Here, I’m beginning my ML journey by reading: A. C. Mueller and S. Guido – Introduction to Machine Learning with Python, 2017

These will very much be just random notes, thoughts, and questions on the book as I go along.

Chapter 1 is mostly just getting set up and some general background. I skimmed it but not a ton worth writing here. A lot of it is about getting and setting up the packages we’re going to use.

scikit-learn: pretty easy install with pip3, which I got with apt-get install pip3, because I want to be using Python 3.

mglearn is a package that (I think?) corresponds just to the stuff in this book, but is actually in pip3 as well, which is nice.

They appear to leave some stuff out. For example, to do the plots they have in Ch1, you need to add:

import matplotlib.pyplot as plt

Which is a little inconsistent. They first teach you:,y_train)


print("test set score:"+str(np.mean(y_pred==y_test)))

then later use:, y_train)
 print("Test set score: {:.2f}".format(knn.score(X_test, y_test)))

Okay, at this point I’ve noticed a pattern. They present a piece of code, and then kind of continually add to it in bits and pieces. However, they don’t really make it clear which of the earlier pieces you’ll need for it to actually run. So you’ve gotta guess a little, or just keep a close eye on the variables they’re using.

That’s all for Ch. 1. They show you some fun stuff with the classic iris dataset that lots of resources use.


Chapter 2:

Supervised learning: you already have I/O pairs, and you want to predict future outcomes for given inputs.
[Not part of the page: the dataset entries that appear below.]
Crystal record: HfNbCr2Mo4 (P4/mmm)

HfNbCr2Mo4 was derived from TiNbW2Mo4 (P4/mmm; itself made from TiWMo2 by substitution) by replacing Ti by Hf, then replacing W by Cr.

We optimised the atoms and lattice with plane-wave r2SCAN in VASP, keeping the symmetry. For comparison we relaxed it with PBEsol (VASP) and the machine-learned potential SevenNet-0.

Computing times, on virtual CPUs of a shared Intel Xeon server
Method | k-points | One run
r2SCAN (VASP) | 9×9×6 | not given
r2SCAN (GPAW) | 9×9×6 | 3.8 min on 8 CPUs
PBEsol (VASP) | 9×9×6 | not given
rSCAN (GPAW) | 9×9×6 | 7.1 min on 4 CPUs
SevenNet-0 | n/a | under 1 s on 1 CPU
One run is the wall time to compute the 8-atom cell from scratch, at fixed geometry with those k-points, plus any analysis of its bands, orbitals and charges, which differs between methods.

The properties listed below are for a state with no moment on Cr. The density of states is a broadened average over interpolated bands, and can be 20% or more from the value at the Fermi level itself. A review of the runs doubts the density of states, as the average over energy may be far from the value at the Fermi level itself, and can even change the other way.

data_HfNbCr2Mo4
_symmetry_space_group_name_H-M 'P4/mmm'
_symmetry_Int_Tables_number 123
_cell_length_a 4.423
_cell_length_b 4.423
_cell_length_c 6.264
_cell_angle_alpha 90
_cell_angle_beta 90
_cell_angle_gamma 90
loop_
_atom_site_label
_atom_site_fract_x
_atom_site_fract_y
_atom_site_fract_z
Hf1 0 0 0.5
Nb1 0.5 0.5 0
Mo1 0 0.5 0.2454
Cr1 0 0 0
Cr2 0.5 0.5 0.5

At 0 K, local-orbital PBEsol in the program CP2K finds no imaginary vibration at the zone centre, though SevenNet-0 finds almost no stiffness against one strain. In r2SCAN it is unstable against its elements.

Property | r2SCAN | PBEsol | SevenNet-0
Formation energy (eV/atom) | 0.160 | 0.062 | 0.008
Volume per atom (Å³) | 15.32 | 15.01 | 15.87
Density of states at E_F (states/eV per atom) | 0.68 | 0.68 | n/a
Highest phonon at Γ (cm⁻¹) | n/a | n/a | 206

It has no band gap in r2SCAN, and the states at the Fermi level are mainly Mo d and Cr d. Local-orbital PBEsol in the program CP2K disagrees on the highest TO phonon at Γ, giving 282 cm⁻¹.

HfZrZn2 (P4mm)

This crystal was built from HfZrCd2 (P4mm; itself made from HfCd by substitution) by replacing Cd by Zn.

Structure relaxed by PBE in the program ABINIT. Relaxed separately: the machine-learned potential PET-MAD-S 1.6 and LDA (GPAW).

Computing times, on virtual CPUs of a shared server
Method | k-points | One run
PBE (ABINIT) | 12×12×4 | 2.1 min on 6 CPUs
LDA (GPAW) | 12×12×4 | not given
PET-MAD-S 1.6 | n/a | under 1 s on 1 CPU
One run is the wall time to compute the 4-atom cell from scratch, at fixed geometry with those k-points, plus any analysis of its bands, orbitals and charges, which differs between methods.

The density of states is a broadened average over interpolated bands, and can be 20% or more from the value at the Fermi level itself. In a related crystal, the mean Fermi velocity still moved on a denser k-mesh. The Fermi velocity is from interpolated bands, which at times puts it 10 to 20% too low.

The crystal is tetragonal (P4mm). Its primitive cell in POSCAR format:
HfZrZn2
1.0
3.0692 0 0
0 3.0692 0
0 0 7.9244
Zr Zn Hf
1 2 1
Direct
0 0 0.8561
0 0 0.4009
0.5 0.5 0.5968
0.5 0.5 0.1463

Property | Method and value
Formation energy (eV/atom) | PBE gives −0.157, PET-MAD-S 1.6 gives −0.178, LDA gives −0.175
Volume per atom (Å³) | PBE gives 18.66, PET-MAD-S 1.6 gives 18.30, LDA gives 17.12
Bulk modulus (GPa) | PET-MAD-S 1.6 gives 91
Density of states at E_F (states/eV per atom) | PBE gives 0.69, LDA gives 0.65
Highest phonon at Γ (cm⁻¹) | PET-MAD-S 1.6 gives 173
Mean Fermi velocity (10⁵ m/s) | PBE gives 3.7, LDA gives 3.9

It has no band gap in PBE, and the states at the Fermi level are mainly Zr d and Hf d.

At 0 K, PBE in the program VASP finds no imaginary vibration at the zone centre.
Crystal record: BiFe2GaO6 (R3)

This crystal was built from BiFe2AlO6 (R3; itself made from BiFeO3 by substitution) by replacing Al by Ga.

The geometry is from PBEsol (VASP, 520 eV cutoff) under symmetry constraints. Values from the machine-learned potential PET-OMat-S and r2SCAN (our DFT code) follow a separate relaxation.

Computing times, on virtual CPUs of a shared Intel Xeon (Granite Rapids) server
Method | k-points | One run
PBEsol (VASP) | 8×8×8 | not given
r2SCAN (our DFT code) | 8×8×8 | 3.1 min on 2 CPUs
HSE06 (our DFT code) | 4×4×4 | 2.5 min on 4 CPUs
PET-OMat-S | n/a | under 1 s on 1 CPU
One run is the wall time to compute the 10-atom cell from scratch, at fixed geometry with those k-points, plus any analysis of its bands, orbitals and charges, which differs between methods.

Spin-orbit coupling is left out of the properties listed below, though the crystal holds Bi. Bulk BiFe2GaO6 was computed with parallel spins. At its relaxed geometry under PBEsol, one antiparallel start ends about 70 meV per magnetic atom higher, and no other order was tried.

The crystal is trigonal (R3). Its primitive cell in POSCAR format:
BiFe2GaO6
1.0
2.5921 1.4965 4.5976
-2.5921 1.4965 4.5976
0 -2.9931 4.5976
O Ga Fe Bi
6 1 2 1
Direct
0.1115 0.8238 0.4398
0.8238 0.4398 0.1115
0.4398 0.1115 0.8238
0.5267 0.9395 0.3772
0.9395 0.3772 0.5267
0.3772 0.5267 0.9395
0.5141 0.5141 0.5141
0.2082 0.2082 0.2082
0.7237 0.7237 0.7237
0.9895 0.9895 0.9895

At 0 K, PET-OMat-S finds no imaginary vibration in a supercell of 80 atoms.

Property | Method and value
Band gap (eV) | PBEsol gives 0.00, r2SCAN gives 1.01
Formation energy (eV/atom) | PBEsol gives −1.363
Spin moment per atom (μB) | PBEsol gives 0.60, r2SCAN gives 1.00
Volume per atom (Å³) | PBEsol gives 10.70, PET-OMat-S gives 11.73
Bulk modulus (GPa) | PET-OMat-S gives 147

It has no band gap in PBEsol, and the states at the Fermi level are mainly Fe d.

Two main types of SL: classification (finite categories for output) and regression (a continuous output parameter).

Interesting: for the real world regression data, medium value of homes in the Boston area during the 1970s, they have a bunch of features like crime rate, highway accessibility, etc. But they mention that you can also look at “interactions”, like the product of two features, as a new feature itself. looking at a “derived feature” is called “feature engineering”. So, they also offer an extended version of this dataset with all the first order interactions.


Fewer neighbors –> more detailed boundary –> more complex model –> possible overfitting.

Also, when you predict new ones, do you include them in your model with the training ones? Probably not.

Okay, this is a little confusing. Here they’re doing a KNN regression model, which itself is pretty straightforward:


(NN=3 here. Note that the distance that determines NN is only in the feature dimension, not euclidean.)

And then they do it for different numbers of NN:


The kind of confusing thing is that at the top of each chart, they show the “train score” and the “test score”. What I initially found a little surprising is that the train score (that is, the score you get from putting the data you used to train the model back into the model) actually changes. I guess that makes sense; the model was essentially changed with NN=1, so that’s all we should expect it to match perfectly with.

Also, this is just one specific case and not many data points, but from those three you can see that, for increasing NN (decreasing complexity), while the test score increases and then decreases, the train score seems to only decrease.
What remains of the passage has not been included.